FX weekly forecast: Strong US GDP to underpin the US dollar?

Pound (GBP)

Following on from last week’s selloff, the pound (GBP) could come under additional pressure this week with the publication of the UK’s latest PMIs. Will another moderation of growth in the UK’s vital service sector this month stoke expectations for a Bank of England (BoE) interest rate cut this side of summer and sap Sterling sentiment?

Euro (EUR)

In contrast the Eurozone’s own PMIs could help to lift the euro (EUR) this week, if growth in the bloc’s private sector continued to accelerate this month.

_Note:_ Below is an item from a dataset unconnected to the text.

Task: estimate the r²SCAN + spin-orbit coupling result for Cu4HfTe4 (I-42m) (remark: The undoped crystal's own electrons and holes change the coefficient by 10 μV/K or more up to 10¹⁸ per cm³ at 900 K, and the second set's often at heavier doping and lower temperature too. Those values hang on the gap, and on giving electrons and holes the same relaxation time. r2SCAN usually makes a gap too narrow. HSE06 gives these bands a gap of 1.88 eV).
Answer: ni(900 K) 7.4e+16 cm^-3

However, with the data unlikely to change the dial regarding an expected European Central Bank (ECB) interest rate cut in June, the single currency’s upside potential may be limited.

US dollar (USD)

The main catalyst of movement in the US dollar (USD) this week is likely to be the latest US GDP print. A robust expansion of growth in the first quarter could further temper Federal Reserve rate cut bets and bolster USD demand. Any upside in USD may also be reinforced later in the week if the Fed’s preferred indicator for inflation, the core PCE price index, outpaces expectations in March.

Australian dollar (AUD)

The Australian dollar (AUD) may face resistance this week with the publication of Australia’s quarterly consumer price index. Will a cooling of inflation stoke Reserve Bank of Australia (RBA) rate cut bets and drag on the ‘Aussie’?

South African rand (ZAR)

South African data remains in short supply this week, likely leaving movement in the South African rand (ZAR) to be driven by market risk dynamics. Will ongoing demand for safe-haven assets leave the rand on the back foot?

Canadian dollar (CAD)

The oil-sensitive Canadian dollar (CAD) may face an uphill battle this week if crude prices continue to soften. But could a rebound in domestic retail sales help to counteract any losses in the second half of the week?

New Zealand dollar (NZD)

The New Zealand dollar (NZD) may struggle this week as data showing an expected expansion in New Zealand’s trade deficit last month coupled with a generally cautious market mood are likely to weigh on the ‘kiwi’.